Wednesday, February 11, 2026

Souleymane’s Story


The title of Boris Lujkine’s French film is not a generic catch-call – as in, this is the story of Souleymane – but a specific reference to the asylum interview of the eponymous character (Abou Sangaré), a Guinean immigrant in Paris. The opening scene finds Souleymane waiting for that interview, harried in his air, a conspicuous wound on his forehead, and then flashes back 48 hours earlier to show us how he got here. That’s a thriller device, and though “Souleymane’s Story” is billed as a drama, like Eric Gravel’s sensational 2021 French thriller “Full Time,” Lujkine sculpts genuine suspense from nothing more than everyday details, the nightly bus that Souleymane must catch at a certain time back to a homeless shelter so he as a bed to sleep in, or else be resigned to the street, the orders he ferries as food delivery courier, and the precious state of the e-bike he uses to deliver them, all in the name of ginning up enough money to pay a so-called Fixer, Barry (Alpha Oumar Sow), to outfit him with a phony story of political persecution back home to increase his asylum odds.
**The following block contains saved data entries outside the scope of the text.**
Machine-learning estimates, not calculations

Calculations on Pnma HfSi(110) on Cmcm DyCl3(021) with ML-predicted r2SCAN+rVV10 (remark: this method failed a lab check: work of separation) yield a W_sep of 0.74 J/m².
With ML-predicted r2SCAN+rVV10, we obtain for an In(110)/ScS(100) stack a W_sep of 0.83 J/m².
With ML-predicted r2SCAN+rVV10, we obtain for P6/mmm LaGa2(10-11) on I4/mmm WSi2(101) a W_sep of 2.2 J/m².
Calculations on a TaRu(101)/Co₂AlSi₂(011̄1) stack with ML-predicted r2SCAN+rVV10 yield a W_sep of 3.83 J/m².
Calculations on a HfRu(110)/Nb(100) stack with ML-predicted r2SCAN+rVV10 yield a W_sep of 4.08 J/m².
Calculations on a LaRu₂(111)/PbI₂(0001) [4H polytype] stack with ML-predicted r2SCAN+rVV10 (remark: this method failed a lab check: work of separation) yield a W_sep of 1.06 J/m².
Calculations on a TiSi₂(010) [Fddd]/BaNbO₃(100) stack with ML-predicted r2SCAN+rVV10 yield a W_sep of 1.94 J/m².
With ML-predicted r2SCAN+rVV10, we obtain for a Mo₃Ga(111)/NbSe₂(0001) stack a W_sep of 2.53 J/m².
With ML-predicted r2SCAN+rVV10, we obtain for Pm-3m TbZn(110) on Fm-3m Pb(100) a W_sep of 1.6 J/m².
Calculations on a CuAl(001)/MnPt(001) stack with ML-predicted r2SCAN+rVV10 yield a W_sep of 3.67 J/m².
Calculations on the NiAl(110)/thortveitite-structured Sc₂Si₂O₇(110) interface with ML-predicted r2SCAN+rVV10 (remark: this method failed a lab check: a work of adhesion's change between two substrates) yield a W_sep of 0.78 J/m².
Calculations on a HfMo₂(111)/SnS₂(0001) stack with ML-predicted r2SCAN+rVV10 (remark: this method failed a lab check: work of separation) yield a W_sep of 3.66 J/m².
With ML-predicted r2SCAN+rVV10, we obtain for a MoP(101̄1)/ZrAl₃(101) stack a W_sep of 3.15 J/m².
With ML-predicted r2SCAN+rVV10, we obtain for P21/c ZrO2(11-1) on Fm-3m BaSe(100) a W_sep of 0.57 J/m².
With ML-predicted r2SCAN+rVV10, we obtain for a Cu₂ZnSnS₄(001)/Cu₃VS₄(100) stack a W_sep of 1.39 J/m².
Calculations on a FeNi(100)/ZrN(100) stack with ML-predicted r2SCAN+rVV10 yield a W_sep of 2.53 J/m².
Calculations on Fm-3m ScS(100) on Fm-3m LaS(100) with ML-predicted r2SCAN+rVV10 yield a W_sep of 0.66 J/m².
Calculations on a MgWO₄(110)/Cu₂ZnGeS₄(103) stack with ML-predicted r2SCAN+rVV10 yield a W_sep of 0.54 J/m².
Calculations on W(110) on ZrSi2(001) (C49 structure) with ML-predicted r2SCAN+rVV10 (remark: this method has passed no lab check, and failed one on pairs that react) yield a W_sep of 4.13 J/m².
With ML-predicted r2SCAN+rVV10, we obtain for an IrF₃(101̄4)/ferroelectric orthorhombic HfO₂(110) stack a W_sep of 3.15 J/m².
With ML-predicted r2SCAN+rVV10, we obtain for Cmcm ScSi(010) on Cmcm ZrGe2(021) a W_sep of 2.02 J/m².
Calculations on a hexagonal Co(0001)/LuRh₂(111) stack with ML-predicted r2SCAN+rVV10 yield a W_sep of 3.65 J/m².
With ML-predicted r2SCAN+rVV10, we obtain for a TiSi₂(001) [Fddd]/Na(110) stack a W_sep of 0.95 J/m².
With ML-predicted r2SCAN+rVV10, we obtain for P-6m2 MoP(10-10) on P4/mmm Sr2Nb5O9(001) a W_sep of 1.67 J/m².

That last one is an evocative detail rendering Souleymane’s desperate plight as existential, bolstered by his job in which he must pay to use the app of another delivery driver, masquerading as that person while working. And it’s why even if the typical kind of character details that might humanize Souleymane are scant, it’s all for a broader purpose, of demonstrating the dehumanization of the immigration process. When his asylum interview finally comes back around, you might know what’s coming, but the rendering is so gently forceful that is works in spite of the predictability, embodied in Nina Meurisse’s performance as the government agent conducting the interview who tells him with straightforward patience that this is his opportunity to tell his story. And finally, after over a frenzied hour, the movie stops, sits back, and gives Souleymane the floor, a sustained unburdening of the overwhelming stress that comes with concealing your true self.